YOUR GOAL ::
Use the grain market update to answer these questions.
1. By how many tonnes has the International Grains Council's wheat production figure risen since its first forecasts were published?
2. What has led biofuel firms in the EU and USA to mothball their plants?
3. To which two named countries have export contracts gone?

[[ TEXT open ]]

Grain Market Update

January 30, 2015 12:00 am

The International Grains Council updated its 2014/15 grain harvest forecast last week.  It has been gradually edging up its figures since the first forecasts were published in May last year.  In fact since then, their wheat production figure has risen by 20 million tonnes and coarse grains by 30 million.  Lower prices as a result of higher production increased usage which have also been increased by a more modest 10 and 15 million tonnes respectively.  This still leaves a greater stock level than initially expected which, with an adjustment to last year’s figures too, results in higher stocks than first calculated by 35 million tonnes of all combinable cereals.  This figure out of a total of 2 billion tonnes of global crop seems rather small (1.75% in fact), but we must continually remind ourselves that the price of any commodity is set by the relationship between supply and demand, not by any individual in the marketplace.

The world population keeps rising and calorie consumption per capita goes up each year.  Thus record crops should be normal, not headlines.  Yet the last two cropping years have been without hitch (on a global scale) and the world has ample grains; enough not to be concerned by the political shenanigans in Russia (not that they have much surplus left).  In the short term, there is little bullish news.  The collapse of the crude oil price has led biofuel firms to mothball their plants both in the EU and USA, leading to stockpiling of feed grains and oilseeds.  The large domestic crops of wheat and barley are not being exported sufficiently fast, which means, either a considerable carry over will be held back into the 2015 harvest, or prices have some way yet to fall to entice Spanish and other foreign processors to increase their UK purchases.

Indeed, after two years of net imports, the export market needs to be re-developed.  Contacts have been lost, contracts gone to France or Germany and other exporters.  Whilst the EU looks to be on track to shift its grain surplus by harvest, this is not likely to be the case in the UK.  A large carry-over could mean a considerable logistical problem when it comes to storing the new crop at harvest time, possibly causing distressed selling and a grain price dip at harvest.

 

 

WORLD GRAIN SUPPLY AND DEMAND – Source: USDA (Jan 2015)

[[ TEXT closed ]]
[[ DATA RECORDS open ]]

DFT results

- NdGd3Ge4O14 [R-3m]: r2SCAN bulk modulus K 208 GPa
- MgMo5O8 [No. 14]: HSE06 theoretical smallest direct gap 0.69 eV
- (110)-oriented Dy6ZnTiO12 surface [No. 8]: r2SCAN (remark: may be polar) E_surf 1.4 J/m2
- (10-12)-oriented ZrTa3NbN6 surface [No. 182]: r2SCAN E_surf 2.2 J/m2
- Ti2Nb3Co4CuGe5 [No. 62]: r2SCAN shear modulus 92 GPa, modulus of elasticity 235 GPa
- Hf3ZrO8 [No. 2]: r2SCAN density ρ 9.40 g/cm3, decomposition energy (negative if stable) 15 meV per atom, atomization energy per atom 7.73 eV/atom
- (411)-oriented brownmillerite Sr2Fe2O5 surface [No. 46]: r2SCAN (remark: may be polar) E_surf 1.1 J/m2
- (101)-oriented CsTlBa2V2O8 surface [No. 4]: r2SCAN E_surf 0.5 J/m2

[[ DATA RECORDS closed ]]

ANSWER ::
1. It has risen by 20 million tonnes.
2. The collapse of the crude oil price has led them to do so.
3. Contracts have gone to France or Germany.